ACTIVITY:
Going by the text on running Neo4j ETL from an RDBMS database on Docker, decide whether each statement below agrees with it. For each one, reply yes or no and quote the deciding words exactly.
1. The tests behind the examples were run on a Windows host machine.
2. Sql-jdbc version 6.2 was used successfully for the testing.
3. The scope of the document covers docker only.

DOCUMENT EXCERPT:
>>

Executing Neo4j ETL from an RDBMS database running on Docker
Following provides some examples of importing a test csv data into Neo4j, using the Neo4j ETL tool’s command line interface with the source RDBMS database running on docker. Examples herein are specific to tests conducted on a MAC OSX host machine, but processes for other OS’s will be similar.
Step 1: Setup
Get the ETL CLI Tool as a zip or tar.gz. The command-line tool is available at https://github.com/neo4j-contrib/neo4j-etl/releases/latest. If using ETL as a Neo4j Desktop application, add the ETL license key available from dev-rel, to the Neo4j Desktop Application.
Get the latest mssqljdbc driver version: https://docs.microsoft.com/en-us/sql/connect/jdbc/download-microsoft-jdbc-driver-for-sql-server?view=sql-server-2017,relevant to the source rdbms database. Sql-jdbc versions 6.0, 6.2 and 6.4 were successfully used for this testing.
Step 2: Setup a test RDBC database.
In this case, MSSQL Server is used. Others are very similar.
Either run MSSQL server as a docker container, or as a standalone application. This document’s scope is limited to docker. Server appliacation UIs present a much straightforward process, however, availability and installation of these may not always be desired.
-
Install docker. Here’s the installation process:
-
Pull the mssql server container image:
sudo docker pull microsoft/mssql-server-linux:2017-latest
-
Run the mssql server container:
$ sudo docker run -e 'ACCEPT_EULA=Y' -e 'SA_PASSWORD=Neo4j1234' \
-p 1433:1433 --name sql1 \
-d microsoft/mssql-server-linux:2017-latest
This should create and initialize a mssql server container called sql1
on localhost:1433. The password should follow
MSSQL Server default password policy, (unless a different policy is specified) otherwise the container won’t start.
-
Check that the container is up and running:
sudo docker ps -a
. Logs can be viewed bydocker logs sql1
-
Connect to the mssql server within the sql1 container created above:
sudo docker exec -it sql1 "bash"
you’ll have to enter your bash password. -
Launch the sqlcmd utility to execute TSQL queries within the container:
/opt/mssql-tools/bin/sqlcmd -S localhost -U SA -P Neo4j1234
-
Once within sqlcmd, issue tsql to create a database, a schema and a temp table using the schema.
CREATE DATABASE TestDB;
-- created
SELECT Name from sys.Databases;
-
Verify that TestDB created above is in the list of dbs
CREATE SCHEMA testschema;
-
Confirm that schema has been created:
SELECT * FROM sys.schemas;
-
Create a temporary table using the testschema created above. Columns within the table will be determined by what data is to be imported within this table before it eventually gets exported to Neo4j using the ETL tool. In this case, a csv with random weather data was uploaded to the following table (this article later explains how to do that).

<<

DATA PROVIDED:

>>

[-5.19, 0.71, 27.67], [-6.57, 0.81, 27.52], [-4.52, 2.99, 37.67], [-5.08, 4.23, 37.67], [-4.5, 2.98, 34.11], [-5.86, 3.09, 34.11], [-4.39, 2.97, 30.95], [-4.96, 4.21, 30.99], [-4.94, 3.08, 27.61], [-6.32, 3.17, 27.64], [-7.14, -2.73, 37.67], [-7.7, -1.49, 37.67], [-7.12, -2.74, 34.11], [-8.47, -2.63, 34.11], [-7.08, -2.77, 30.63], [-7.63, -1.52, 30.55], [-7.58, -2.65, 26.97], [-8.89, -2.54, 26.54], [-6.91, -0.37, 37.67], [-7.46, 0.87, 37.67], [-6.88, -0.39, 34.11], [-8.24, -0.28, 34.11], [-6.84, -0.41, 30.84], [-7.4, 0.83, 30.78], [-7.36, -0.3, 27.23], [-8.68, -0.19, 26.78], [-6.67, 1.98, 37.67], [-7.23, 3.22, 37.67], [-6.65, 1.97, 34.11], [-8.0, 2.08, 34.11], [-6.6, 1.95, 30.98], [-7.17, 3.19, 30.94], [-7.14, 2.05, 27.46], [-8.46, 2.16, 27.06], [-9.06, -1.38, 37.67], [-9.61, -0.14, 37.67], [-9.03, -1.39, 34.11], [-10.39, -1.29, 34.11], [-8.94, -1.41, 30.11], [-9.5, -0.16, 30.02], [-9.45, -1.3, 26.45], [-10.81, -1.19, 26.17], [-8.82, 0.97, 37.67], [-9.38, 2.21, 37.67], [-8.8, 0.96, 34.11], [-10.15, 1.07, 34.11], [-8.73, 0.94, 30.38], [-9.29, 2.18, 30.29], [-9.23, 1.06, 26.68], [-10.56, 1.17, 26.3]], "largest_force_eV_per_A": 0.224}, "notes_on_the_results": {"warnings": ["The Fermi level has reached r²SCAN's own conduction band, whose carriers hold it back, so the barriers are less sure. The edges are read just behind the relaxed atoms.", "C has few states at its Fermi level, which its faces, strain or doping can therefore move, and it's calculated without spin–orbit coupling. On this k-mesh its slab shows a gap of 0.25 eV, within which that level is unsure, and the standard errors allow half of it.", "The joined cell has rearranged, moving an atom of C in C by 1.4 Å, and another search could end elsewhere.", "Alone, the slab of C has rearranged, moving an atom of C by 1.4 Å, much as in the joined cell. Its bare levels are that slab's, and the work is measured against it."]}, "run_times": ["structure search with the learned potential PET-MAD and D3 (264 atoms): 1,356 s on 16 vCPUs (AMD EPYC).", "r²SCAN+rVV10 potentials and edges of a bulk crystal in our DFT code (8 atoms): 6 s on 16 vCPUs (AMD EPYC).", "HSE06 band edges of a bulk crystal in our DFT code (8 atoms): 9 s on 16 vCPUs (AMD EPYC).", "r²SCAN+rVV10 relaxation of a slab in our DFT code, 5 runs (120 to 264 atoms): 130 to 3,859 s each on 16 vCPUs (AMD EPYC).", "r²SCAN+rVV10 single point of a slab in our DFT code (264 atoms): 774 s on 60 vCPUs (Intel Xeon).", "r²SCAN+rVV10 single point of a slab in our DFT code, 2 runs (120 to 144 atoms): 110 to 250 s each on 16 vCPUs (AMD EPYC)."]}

<<
>>

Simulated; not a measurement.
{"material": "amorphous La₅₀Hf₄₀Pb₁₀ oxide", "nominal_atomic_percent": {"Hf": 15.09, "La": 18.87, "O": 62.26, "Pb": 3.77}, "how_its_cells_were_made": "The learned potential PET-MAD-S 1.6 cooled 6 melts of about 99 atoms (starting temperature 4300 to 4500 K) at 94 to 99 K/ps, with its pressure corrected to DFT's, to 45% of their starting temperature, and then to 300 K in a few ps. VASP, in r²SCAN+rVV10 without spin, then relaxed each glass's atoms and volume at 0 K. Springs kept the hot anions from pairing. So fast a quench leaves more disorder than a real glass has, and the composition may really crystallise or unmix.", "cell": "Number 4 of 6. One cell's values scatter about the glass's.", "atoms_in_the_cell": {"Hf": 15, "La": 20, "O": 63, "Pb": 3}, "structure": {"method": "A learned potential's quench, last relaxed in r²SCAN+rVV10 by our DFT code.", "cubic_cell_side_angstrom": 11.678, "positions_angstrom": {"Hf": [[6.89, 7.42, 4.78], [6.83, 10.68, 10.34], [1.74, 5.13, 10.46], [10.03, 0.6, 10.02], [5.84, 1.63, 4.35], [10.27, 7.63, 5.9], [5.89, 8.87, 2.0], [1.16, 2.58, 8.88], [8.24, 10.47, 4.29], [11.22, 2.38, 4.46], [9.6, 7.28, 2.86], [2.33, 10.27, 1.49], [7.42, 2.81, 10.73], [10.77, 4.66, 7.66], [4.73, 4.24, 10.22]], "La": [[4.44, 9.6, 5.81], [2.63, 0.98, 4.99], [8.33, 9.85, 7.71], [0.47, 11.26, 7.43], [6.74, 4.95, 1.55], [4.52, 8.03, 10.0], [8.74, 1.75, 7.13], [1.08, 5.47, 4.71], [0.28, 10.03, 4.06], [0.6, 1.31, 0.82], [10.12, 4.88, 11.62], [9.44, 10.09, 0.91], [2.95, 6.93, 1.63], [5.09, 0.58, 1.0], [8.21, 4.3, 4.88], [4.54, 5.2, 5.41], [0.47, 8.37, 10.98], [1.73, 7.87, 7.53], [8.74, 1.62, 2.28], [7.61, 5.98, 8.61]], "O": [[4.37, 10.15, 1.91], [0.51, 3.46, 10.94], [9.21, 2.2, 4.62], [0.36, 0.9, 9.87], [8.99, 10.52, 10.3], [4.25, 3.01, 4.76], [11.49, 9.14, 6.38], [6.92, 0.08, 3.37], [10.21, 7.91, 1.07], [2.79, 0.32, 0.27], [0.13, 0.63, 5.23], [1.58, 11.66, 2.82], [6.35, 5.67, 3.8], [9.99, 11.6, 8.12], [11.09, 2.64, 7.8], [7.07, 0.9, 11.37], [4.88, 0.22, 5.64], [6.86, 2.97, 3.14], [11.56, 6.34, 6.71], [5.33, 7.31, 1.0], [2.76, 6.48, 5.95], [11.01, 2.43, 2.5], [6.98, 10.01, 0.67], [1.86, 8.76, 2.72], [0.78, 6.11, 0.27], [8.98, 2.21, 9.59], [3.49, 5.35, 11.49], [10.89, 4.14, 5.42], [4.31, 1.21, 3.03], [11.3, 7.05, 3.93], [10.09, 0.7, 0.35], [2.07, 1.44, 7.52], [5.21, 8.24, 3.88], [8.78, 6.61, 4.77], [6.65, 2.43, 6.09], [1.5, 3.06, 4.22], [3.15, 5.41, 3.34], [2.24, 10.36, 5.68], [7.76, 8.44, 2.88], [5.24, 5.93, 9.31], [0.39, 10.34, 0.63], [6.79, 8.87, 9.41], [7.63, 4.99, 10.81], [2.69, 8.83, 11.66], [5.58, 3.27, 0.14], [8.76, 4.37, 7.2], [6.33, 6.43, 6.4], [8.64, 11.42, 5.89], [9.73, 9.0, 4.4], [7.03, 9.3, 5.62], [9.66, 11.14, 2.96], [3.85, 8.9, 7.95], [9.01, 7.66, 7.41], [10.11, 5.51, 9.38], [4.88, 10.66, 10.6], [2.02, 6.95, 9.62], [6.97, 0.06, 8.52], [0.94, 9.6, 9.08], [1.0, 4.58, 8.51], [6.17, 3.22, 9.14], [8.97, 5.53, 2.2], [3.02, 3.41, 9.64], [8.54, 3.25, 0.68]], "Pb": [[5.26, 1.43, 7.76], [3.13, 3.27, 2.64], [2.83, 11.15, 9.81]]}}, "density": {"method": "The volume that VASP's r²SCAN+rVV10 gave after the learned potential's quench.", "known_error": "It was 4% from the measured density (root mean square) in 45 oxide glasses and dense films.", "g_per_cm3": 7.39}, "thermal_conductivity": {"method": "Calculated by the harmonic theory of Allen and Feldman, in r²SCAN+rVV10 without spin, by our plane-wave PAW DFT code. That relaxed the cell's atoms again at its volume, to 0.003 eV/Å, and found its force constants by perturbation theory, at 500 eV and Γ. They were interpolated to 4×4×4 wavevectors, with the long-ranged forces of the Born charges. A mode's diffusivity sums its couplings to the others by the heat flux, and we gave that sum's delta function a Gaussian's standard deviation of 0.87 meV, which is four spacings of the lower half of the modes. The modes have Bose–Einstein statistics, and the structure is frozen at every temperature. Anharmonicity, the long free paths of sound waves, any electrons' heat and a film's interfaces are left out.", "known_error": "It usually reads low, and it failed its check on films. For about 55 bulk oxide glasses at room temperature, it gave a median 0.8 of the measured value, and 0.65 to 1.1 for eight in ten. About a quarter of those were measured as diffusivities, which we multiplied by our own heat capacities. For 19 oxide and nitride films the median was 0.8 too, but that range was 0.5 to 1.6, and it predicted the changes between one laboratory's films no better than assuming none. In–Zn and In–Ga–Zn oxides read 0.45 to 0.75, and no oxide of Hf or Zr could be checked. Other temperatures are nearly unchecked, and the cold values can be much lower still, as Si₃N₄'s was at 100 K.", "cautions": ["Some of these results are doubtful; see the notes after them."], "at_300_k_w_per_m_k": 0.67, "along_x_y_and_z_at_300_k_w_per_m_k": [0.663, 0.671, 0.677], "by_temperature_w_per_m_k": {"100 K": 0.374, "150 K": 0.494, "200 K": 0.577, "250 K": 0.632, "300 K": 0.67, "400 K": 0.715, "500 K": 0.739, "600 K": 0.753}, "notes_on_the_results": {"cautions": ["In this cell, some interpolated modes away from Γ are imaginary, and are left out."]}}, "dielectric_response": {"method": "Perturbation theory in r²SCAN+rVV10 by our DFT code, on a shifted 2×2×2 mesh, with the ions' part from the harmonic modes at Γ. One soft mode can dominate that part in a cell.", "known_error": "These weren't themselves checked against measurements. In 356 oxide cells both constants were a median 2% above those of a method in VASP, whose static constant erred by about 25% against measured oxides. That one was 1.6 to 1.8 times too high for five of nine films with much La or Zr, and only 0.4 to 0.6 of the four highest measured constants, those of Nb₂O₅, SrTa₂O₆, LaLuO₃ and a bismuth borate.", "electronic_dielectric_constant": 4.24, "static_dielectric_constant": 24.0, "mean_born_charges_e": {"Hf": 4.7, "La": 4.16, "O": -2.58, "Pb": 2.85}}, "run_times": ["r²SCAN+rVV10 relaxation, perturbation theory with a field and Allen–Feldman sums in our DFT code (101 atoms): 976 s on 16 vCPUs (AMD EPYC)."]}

<<

RESULT:
1. No: "Examples herein are specific to tests conducted on a MAC OSX host machine"
2. Yes: "Sql-jdbc versions 6.0, 6.2 and 6.4 were successfully used for this testing."
3. Yes: "This document’s scope is limited to docker."